Tuesday, December 30, 2014

The Christmas Revolt

It wasn't until yesterday at Church that we realized what exactly we had done by not going to family's on Christmas Day.

We had taken back our own Christmas life.

Well, in truth, we never had it, seeing as how this was the first time we had ever done anything like this.  We felt like teenagers sneaking out of the house - and only one of us is a true teenager.  And we did the opposite of sneak out - we snuck in !

Now before the flaming starts, let's set some background:

We've been married 23 years.  We have a sixteen year old.  In all that time we have had no fewer than three FOUR Christmases a year.  Get this....

....With all the same people.  Who live within the same 60 mile radius.  Who we see at least twelve times a year already.

The year our daughter was three, we had SEVEN Christmases.  All with the same people; we just changed houses.  It started on December 21st and culminated on January 1st.  By the seventh gift opening, our daughter curled herself in an Ikea doll bed as far away from the rest of us as a 24 foot room allowed.  She lay under her blanket in a too small bed, sucking on a fake baby doll bottle.  The family had to open all her presents.

Okay, stage set?  Do you see where I'm coming from?

Last year, Thanksgiving, we decided we were done having two of those.  For 22 years we would have one Thanksgiving in Seattle at 1:00 and drive to Portland to have the other one at 6:00.  Cray, cray, right?  We decided we were doing the alternating thing like most, normal, sane people do.

Cue the music.

Christmas 2014.  The invite came in for the January 1st gift opening.  Then came the invite for Christmas Day 2:00 dinner.  Then Christmas Eve dinner.  The first two are with the same people - just different houses.

I think we could have started a couple fights!
Okay, revolt time.  As a family (and since it was December 18th when we made this decision and there were no more rooms available in any respectable hotel in Costa Rica) we decided that Christmas Day was going to be OURS.

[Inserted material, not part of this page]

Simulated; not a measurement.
{"formula": "Ba6BiP2Br3", "space_group": "C2/m", "property": "relaxed structure and formation energy", "method": {"name": "r²SCAN+rVV10", "program": "dft"}, "notes": ["A learned potential took the relaxation's first steps, and DFT finished it. No distortion of lower symmetry was looked for, except any that an order of spins or orbitals brings, so the crystal may be unstable against one.", "The values with spin–orbit coupling rest on a further run, with no atom moved. All the others leave it out.", "The hull is built from a list of measured and predicted phases of these elements, in the same method. Most of those were relaxed by a learned potential and then loosely by DFT, which in a few left the potential's cell as it was.", "Without spin–orbit coupling, which lowers free atoms of Tl, Pb, Bi and Po, the cohesive energy is too high.", "A label such as Ba1 counts that element's sites, in the structure's order.", "Our list of phases has no other structure of this formula, so none was compared.", "Its two gaps alone don't show whether spin–orbit coupling has inverted the bands.", "Without spin–orbit coupling, the gap in r²SCAN+rVV10 of a compound of Pb, Bi or Po can be far wider than the real one, as it is in PbTe and Bi₂Te₃.", "With spin–orbit coupling a gap in r²SCAN+rVV10 is usually too narrow, unless the bands are inverted, so it needn't be nearer the real one than the gap without."], "values": {"formation_energy_eV_per_atom": -1.787, "energy_above_hull_meV_per_atom": 32, "cohesive_energy_eV_per_atom": 4.07, "band_gap_eV": 0.75, "gap_is_direct": false, "least_direct_gap_eV": 0.77, "density_g_per_cm3": 4.76, "volume_Å3_per_atom": 38.81, "magnetic_order": "none", "formation_energy_with_spin_orbit_eV_per_atom": -1.784, "band_gap_with_spin_orbit_eV": 0.52, "least_direct_gap_with_spin_orbit_eV": 0.56, "dimensions_of_bonding": 3, "is_polar": false, "nearest_neighbours_Å": {"Ba–P": 3.18, "Ba–Bi": 3.37, "Ba–Br": 3.41}, "neighbours": {"Ba1": "2 P at 3.22 Å, 1 Bi at 3.41 Å and 3 Br (1 at 3.41 and 2 at 3.59 Å)", "Ba2": "3 P (1 at 3.18 and 2 at 3.21 Å) and 3 Br (2 at 3.54 and 1 at 3.56 Å) [BaP₃Br₃ octahedron, angles 85 to 96°]", "Ba3": "1 P at 3.20 Å, 2 Bi at 3.37 Å and 3 Br (2 at 3.41 and 1 at 3.60 Å) [BaPBr₃, with angles of 86, 89, 92 and 178°]", "Bi": "6 Ba (4 at 3.37 and 2 at 3.41 Å) [octahedron, angles 82 to 98°]", "P": "6 Ba at 3.18 to 3.22 Å", "Br1": "6 Ba (4 at 3.41 and 2 at 3.56 Å)", "Br2": "6 Ba at 3.41 to 3.60 Å"}, "lowest_mixture_of_other_formulas": [{"formula": "Ba2PBr", "space_group": "R-3m", "share_of_atoms": 0.667, "formation_energy_eV_per_atom": -1.852, "structure_is_by_analogy": true}, {"formula": "Ba5Bi3Br", "space_group": "P6_3/mcm", "share_of_atoms": 0.25, "formation_energy_eV_per_atom": -1.485, "structure_is_from": "our own calculations"}, {"formula": "BaBr2", "space_group": "Pnma", "share_of_atoms": 0.083, "formation_energy_eV_per_atom": -2.556, "structure_is_from": "the Materials Project"}], "energy_above_that_mixture_meV_per_atom": 32}, "structure": {"cell": {"a": 20.827, "b": 4.793, "c": 9.564, "beta": 102.66}, "sites": [["Ba", "4i", 0.1669, 0, 0.1132], ["Ba", "4i", 0.1752, 0, 0.5659], ["Ba", "4i", 0.4888, 0, 0.7474], ["Bi", "2a", 0, 0, 0], ["P", "4i", 0.3314, 0, 0.6605], ["Br", "2c", 0, 0, 0.5], ["Br", "4i", 0.3341, 0, 0.1669]], "relaxed_in": "r²SCAN+rVV10", "before_relaxation": {"source": "a calculated one from the Alexandria database", "space_group": "C2/m", "cell": {"a": 21.297, "b": 4.829, "c": 9.783, "beta": 103.79}, "sites": [["Ba", "4i", 0.1664, 0, 0.1159], ["Ba", "4i", 0.1766, 0, 0.5634], ["Ba", "4i", 0.4869, 0, 0.7481], ["Bi", "2a", 0, 0, 0], ["P", "4i", 0.3311, 0, 0.6605], ["Br", "2c", 0, 0, 0.5], ["Br", "4i", 0.3327, 0, 0.1679]]}}, "notes_on_the_results": {"notes": ["Through its 2 P and 3 Br, Ba1 shares edges with 8 Ba, and corners with 9 Ba (Ba–P/Br–Ba 88 to 178°). Through its 3 P and 3 Br, Ba2 shares edges with 12 Ba, and corners with 6 Ba (Ba–P/Br–Ba 177 to 180°). Through its 1 P and 3 Br, Ba3 shares edges with 5 Ba, and corners with 10 Ba (Ba–P/Br–Ba 88 to 180°). That count leaves out Bi.", "The formation energy is relative to bcc Ba, rhombohedral Bi, black P (measured enthalpies usually start from red P or else from white P, which lies higher) and solid Br₂.", "No moments survive from a start with parallel spins.", "The band gap is indirect, from Γ to the zone-boundary point k = (1, 0, 0). The least direct gap lies at the zone-boundary point k = (1, 0, 0). Here k is in the reciprocal axes of the conventional cell."], "on_the_method": {"known_error": "On compounds with a large volume per atom in our tests, it missed measured formation enthalpies by 0.06 eV per atom and volumes by 1.7% on average. Its competing phases and elements may have used any of our builds. Put on one zero, their energies agreed within 0.13 meV per atom in nine of ten, but about one magnetic run in fifty ended in another state."}}, "run_times": {"relaxation_and_ground_state": ["The learned potential PET-MAD, first guess at the structure, which DFT may not use (12 atoms): 9 s on 4 vCPUs (Intel Xeon).", "r²SCAN+rVV10 single point, 2 runs (12 atoms): 18 s (36 k-points) and 31 s (24 k-points, spin-polarised) on 4 vCPUs (Intel Xeon).", "r²SCAN+rVV10 relaxation, 2 runs (12 atoms): 12 s (36 k-points, 7 steps) and 14 s (96 k-points, 2 steps) on 16 vCPUs.", "r²SCAN+rVV10 single point with band energies, 3 runs (12 atoms, 60 k-points): from 10 s (bands at 15 k-points) to 22 s (bands at 102 k-points) on 16 vCPUs (Intel Xeon), summing to 46 s.", "r²SCAN+rVV10+SOC single point with band energies, 2 runs (12 atoms, 36 k-points): 12 s (bands at 10 k-points) and 25 s (with a search for the band edges over many further k-points) on 16 vCPUs.", "Together these used 33 vCPU-minutes."]}}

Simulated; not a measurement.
{"formula": "SrPb2I6", "space_group": "C2/m", "property": "orbital make-up of the electronic states", "method": {"name": "r²SCAN+rVV10, with Löwdin's projections of the states", "program": "our DFT code", "known_error": "In our tests on 61 crystals, our DFT code and VASP agreed within 0.05 eV on a centre and 1 point on a share nine times in ten, but another choice of orbitals often changes a share by 10 to 60% of itself, and typically moves a centre by 0.1 eV, or by 0.3 for an early metal's d and 0.7 for a metal's p."}, "notes": ["Our DFT code projects the states on free atoms' orbitals, made orthogonal by Löwdin's method, and our own script averages over energy, so counts and shares are approximate.", "A shell's centre is the mean energy of the middle 80% of its filled states, over all its element's atoms, and its marks are the means around their 10% and 90% points. Its count includes its share of the bonds, so a formally empty shell has one too.", "Energies are from the valence-band top, and states are counted down to −17 eV. A shell may have gaps between its marks, so its centre is a mean and needn't be a level. Weight in a distant band can pull a mark far out, and the centre too.", "The shares of the highest filled and the lowest empty state are means over any states that are degenerate with them. Those within 0.3 eV can differ, since a flatter band nearby can outweigh that state.", "The rest of the states lies in shells that aren't named, such as most elements' outer s, or in no orbital, as between the atoms. Most metals' empty p shells aren't projected on, so their neighbours' counts and shares take in part of that weight.", "The empty d shell of Sr is projected on for the shares, and not for the counts.", "The d shell of Sr is wide enough to take in part of the neighbours' states, so its weight in the filled states can be too high.", "These states are calculated without spin–orbit coupling, which would split I 5p and Pb 6p.", "The remaining notes are on the crystal's structure and ground state.", "Without spin–orbit coupling, the gap in r²SCAN+rVV10 of a halide of Tl or Pb is typically about 10% too narrow.", "With spin–orbit coupling a gap in r²SCAN+rVV10 is usually too narrow, so it needn't be nearer the real one than the gap without."], "values": {"filled_shells": {"Pb 6s": {"electrons_per_atom": 2.0, "centre_eV": -6.76, "lower_mark_eV": -8.4, "upper_mark_eV": -1.4}, "Pb 6p": {"electrons_per_atom": 1.6, "centre_eV": null, "lower_mark_eV": null, "upper_mark_eV": -1.4}, "I 5p": {"electrons_per_atom": 5.4, "centre_eV": -1.38, "lower_mark_eV": -2.5, "upper_mark_eV": -0.5}}, "shares_within_0.3_eV_of_the_valence_band_top_percent": {"I 5p": 83, "Pb 6s": 14, "Sr 4d": 2, "Pb 6p": 1, "the rest": 1}, "shares_within_0.3_eV_of_the_conduction_band_bottom_percent": {"Pb 6p": 75, "I 5p": 12, "Sr 4d": 1, "the rest": 13}, "shares_of_the_highest_filled_state_percent": {"I 5p": 83, "Pb 6s": 14, "Sr 4d": 2, "the rest": 1}, "shares_of_the_lowest_empty_state_percent": {"Pb 6p": 77, "I 5p": 9, "the rest": 14}}, "structure": {"cell": {"a": 19.399, "b": 4.63, "c": 8.84, "beta": 99.12}, "sites": [["Sr", "2a", 0, 0, 0], ["Pb", "4i", 0.3324, 0, 0.6629], ["I", "4i", 0.171, 0, 0.0819], ["I", "4i", 0.1636, 0, 0.5928], ["I", "4i", 0.501, 0, 0.7398]], "relaxed_in": "r²SCAN+rVV10", "starting_structure": "a calculated one from the Alexandria database"}, "ground_state": {"method": "r²SCAN+rVV10", "program": "our DFT code", "energy_above_hull_meV_per_atom": 6, "magnetic_order": "none"}, "notes_on_the_results": {"notes": ["Part of Pb 6p lies far down, among the s bands, which pull its lower mark down to −10.9 eV, and can pull its centre too, which comes out at −3.02 eV, so neither is given as a value."]}, "run_times": {"this_property": ["Our DFT code, r²SCAN+rVV10 single point with density of states, 2 runs (9 atoms, 108 k-points, 1,008-point k-mesh for the density of states): 83 s to 1.8 min each on 16 vCPUs (Intel Xeon).", "Of these, the runs added for the analysis of the shells (methods run: r²SCAN+rVV10) used 28 vCPU-minutes.", "Of these, the runs added for the analysis of the band edges (methods run: r²SCAN+rVV10) used 22 vCPU-minutes.", "A calculation may also rest on runs that weren't added for it."]}}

I know, I know; cherish these moments.  Family is family.  No one is going to live forever.  I get that.  We drove 300 miles every Christmas for six years, sometimes in blinding snowstorms,  because it was "Grandpa's last Christmas".  And finally, one year it was his last Christmas.  We were bitter that everyone else was in charge of our time and we felt we were guilted into this arrangement.

I made the announcement that we would not be joining my family at my brothers on December 19th, 2014 (at about 12:43, it was such a monumental announcement).  Word got out within a matter of minutes.  The inquest began.  Wait, what?  I'm sure you'll change your mind.  You should come anyway, just for a while (yeah an hour and a half away, no thanks) What are you going to do? (underlined with: make it a good reason)  If you change your mind...

We didn't change our mind.

Our teenager woke up at 10:30 am.  In years previous, we would have already rushed through the opening of our own stockings and presents, eaten breakfast at the in-laws, opening stocking there and be showered and ready to drive to the next Christmas.  By 10:30 am.

We opened stockings and presents, made breakfast, went to our own corners to play with new toys, watched House Hunters International and Buying Islands, dressed and went to the 3:40 showing of the Hobbit.  We reaquainted ourselves with the X-Box and a new Lego Marvel game.

Serious Lego Game going on here...
We had Chicken Noodle Soup for Dinner.


Or so we thought until we brought it up to church.  During the meet and greet, we were asked what we did for Christmas.  We told them (it's church, you can't lie).  The husband was fascinated.  The wife was amazed.

They wanted to be us.

The simplicity.  The lack of stress.   No schedule.  No guilt. The fact that we were our own unit.

We will go to the traditional gift opening on New Years Day.  It will be fun and I will enjoy it more now that I'm not bitter about someone else deciding what I am going to do with my time.